Because of the restrictions of graphical devices, meshes are not easy to render and manipulate [3, 4]. Moreover, there is a tradeoff between the accuracy of a mesh and the processing time. Therefore, in addition to improving the capabilities of hardware, efficient decimation algorithms are urgently needed [5, 6]. The principal objective of decimation techniques is to minimize the number of triangles in the graphical pipeline such that the visual difference is minimized; these techniques comprise a preprocessing phase. Mesh simplification has been intensively explored for many decades [7, 8]; however, recent improvements in the computational power of HPC graphics processing units (GPUs) has shifted research to new and promising areas [913].

Contribution

In this paper, we present a parallel algorithm for mesh decimation. The proposed algorithm relies on recent GPU advances and the efficient parallel computing platform offered by CUDA [14]. We have accelerated surface simplification by parallelizing elementary operations (i.e., edge contraction). Our proposed algorithm is summarized in (Fig 1), which shows the four basic steps of the algorithm.

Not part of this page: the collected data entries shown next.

Values estimated by a neural network

- CaZn2As2 (P-3m1), Zn vacancy: ML-r²SCAN with HSE06 band edges (remark: further charges may be stable) charge-state transition level (-/0) referenced to the VBM 0.0 eV
- octalithium plumbate (R-3), substitutional bismuth impurity at the lead site (Bi_Pb): ML-r²SCAN with HSE06 band edges (remark: further charges may be stable) charge-state transition level (-/0) referenced to the VBM 2.4 eV
- MgHg7Se8 (F-43m), Li on Mg's site: ML-HSE (remark: further charges may be stable) charge-state transition level (-/0) referenced to the VBM 0.0 eV
- potassium metaphosphate (P21/c), substitutional carbon impurity at the oxygen site (C_O): ML-HSE (remark: further charges may be stable) charge-state transition level (-/0) referenced to the VBM 3.6 eV
- Ba1 Sr5 Te6 (C2/m), substitutional potassium impurity at the barium site (K_Ba): ML-r²SCAN+rVV10 with HSE06 band edges (remark: further charges may be stable) charge-state transition level (-/0) referenced to the VBM 0.1 eV
- Al1 Ba1 F7 Zn1 (P21/c), substitutional oxygen impurity at the fluorine site (O_F): ML-r²SCAN with HSE06 band edges (remark: further charges may be stable) charge-state transition level (-/0) referenced to the VBM 3.3 eV
- Al1 Ga2 Sb3 (I-4m2), substitutional germanium impurity at the antimony site (Ge_Sb): ML-r²SCAN+rVV10 with HSE06 band edges (remark: further charges may be stable) charge-state transition level (-/0) referenced to the VBM 0.0 eV
- Cr1 Na1 Se2 (R-3m), substitutional nitrogen impurity at the selenium site (N_Se): ML-r²SCAN+rVV10 with HSE06 band edges (remark: further charges may be stable) charge-state transition level (-/0) referenced to the VBM 0.3 eV
- strontium gadolinium tantalate (P21/c), strontium on the gadolinium site (Sr_Gd): ML-HSE (remark: further charges may be stable) charge-state transition level (-/0) referenced to the VBM 0.7 eV
- N2 O3 Zr3 (Cm), substitutional aluminum impurity at the zirconium site (Al_Zr): ML-r²SCAN with HSE06 band edges (remark: further charges may be stable) charge-state transition level (-/0) referenced to the VBM 0.5 eV
- AgCuCdSiSe4 (I-4), N on Se's site: ML-r²SCAN with HSE06 band edges (remark: further charges may be stable) charge-state transition level (-/0) referenced to the VBM 0.3 eV
- TlBeInF4 (P21/m), F vacancy: ML-r²SCAN with HSE06 band edges (remark: further charges may be stable) charge-state transition level (-/0) referenced to the VBM 2.0 eV
- silicon disulfide (P21/c), substitutional titanium impurity at the silicon site (Ti_Si): ML-r²SCAN+rVV10 with HSE06 band edges (remark: further charges may be stable) charge-state transition level (-/0) referenced to the VBM 2.9 eV
- Ba1 Mg1 Te2 (I4/mcm), tellurium on the magnesium site (Te_Mg): ML-HSE (remark: further charges may be stable) charge-state transition level (-/0) referenced to the VBM 1.4 eV
- Cu1 K1 Sn1 Te2 (Pnma), substitutional magnesium impurity at the copper site (Mg_Cu): ML-r²SCAN with HSE06 band edges (remark: further charges may be stable) charge-state transition level (-/0) referenced to the VBM 1.1 eV
- K8 Mg1 O20 Tl2 W3 Y2 (Pm), tungsten interstitial (W_i): ML-HSE (remark: further charges may be stable) charge-state transition level (-/0) referenced to the VBM 3.0 eV
- Ca1 S5 Sn2 (C2), tin interstitial (Sn_i): ML-r²SCAN with HSE06 band edges (remark: further charges may be stable) charge-state transition level (-/0) referenced to the VBM 2.0 eV
- Be1 Na2 Se2 (Ibam), substitutional phosphorus impurity at the selenium site (P_Se): ML-DD-RSH-CAM (remark: further charges may be stable) charge-state transition level (-/0) referenced to the VBM 1.9 eV
- KDyO2 (R-3m), Dy on K's site: ML-HSE (remark: further charges may be stable; 4f levels left out) charge-state transition level (-/0) referenced to the VBM 5.3 eV
- As1 Mg6 N2 P9 Sn6 (P1), magnesium-site vacancy (V_Mg): ML-HSE (remark: further charges may be stable) charge-state transition level (-/0) referenced to the VBM 0.8 eV
- BaScF5 (C2/c), Sc vacancy: ML-r²SCAN with HSE06 band edges (remark: further charges may be stable) charge-state transition level (-/0) referenced to the VBM 2.2 eV
- In1 Ir1 Mg1 Zr1 (F-43m), substitutional iron impurity at the indium site (Fe_In): ML-r²SCAN with HSE06 band edges (remark: further charges may be stable) charge-state transition level (-/0) referenced to the VBM 0.4 eV
- CaTi2Nb4N10 (Cm), V on Ca's site: ML-HSE (remark: further charges may be stable) charge-state transition level (-/0) referenced to the VBM 1.9 eV
- Ga2S3 (P6122), Ga on S's site: ML-r²SCAN+rVV10 with HSE06 band edges (remark: further charges may be stable) charge-state transition level (-/0) referenced to the VBM 1.9 eV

  1. A customized halfedge structure is developed to maintain the geometric and topological information in the GPU. Storing the data structure entirely in the device eliminates the memory overhead required to access the mesh during simplification.
  2. A lock-free skip list is used as a customized priority queue to manipulate the list of candidate halfedges. These halfedges are ordered according to their contraction cost [15]. The use of this kind of synchronized queue avoids problems related to the race condition of the concurrent threads manipulating the mesh.
  3. A set of independent regions of the given mesh is constructed to enable the edge contraction operations along these regions to run in parallel. In fact, our partition scheme creates a balanced set of partitions even if the input meshes vary in terms of density. Therefore, by updating the topological information of the local neighborhoods after a set of parallel halfedge contraction operations on independent areas, the topological consistency of the simplified mesh is maintained.
  4. A set of edge contraction operations is performed in parallel until the global stopping condition (usually a target number of vertices) is reached.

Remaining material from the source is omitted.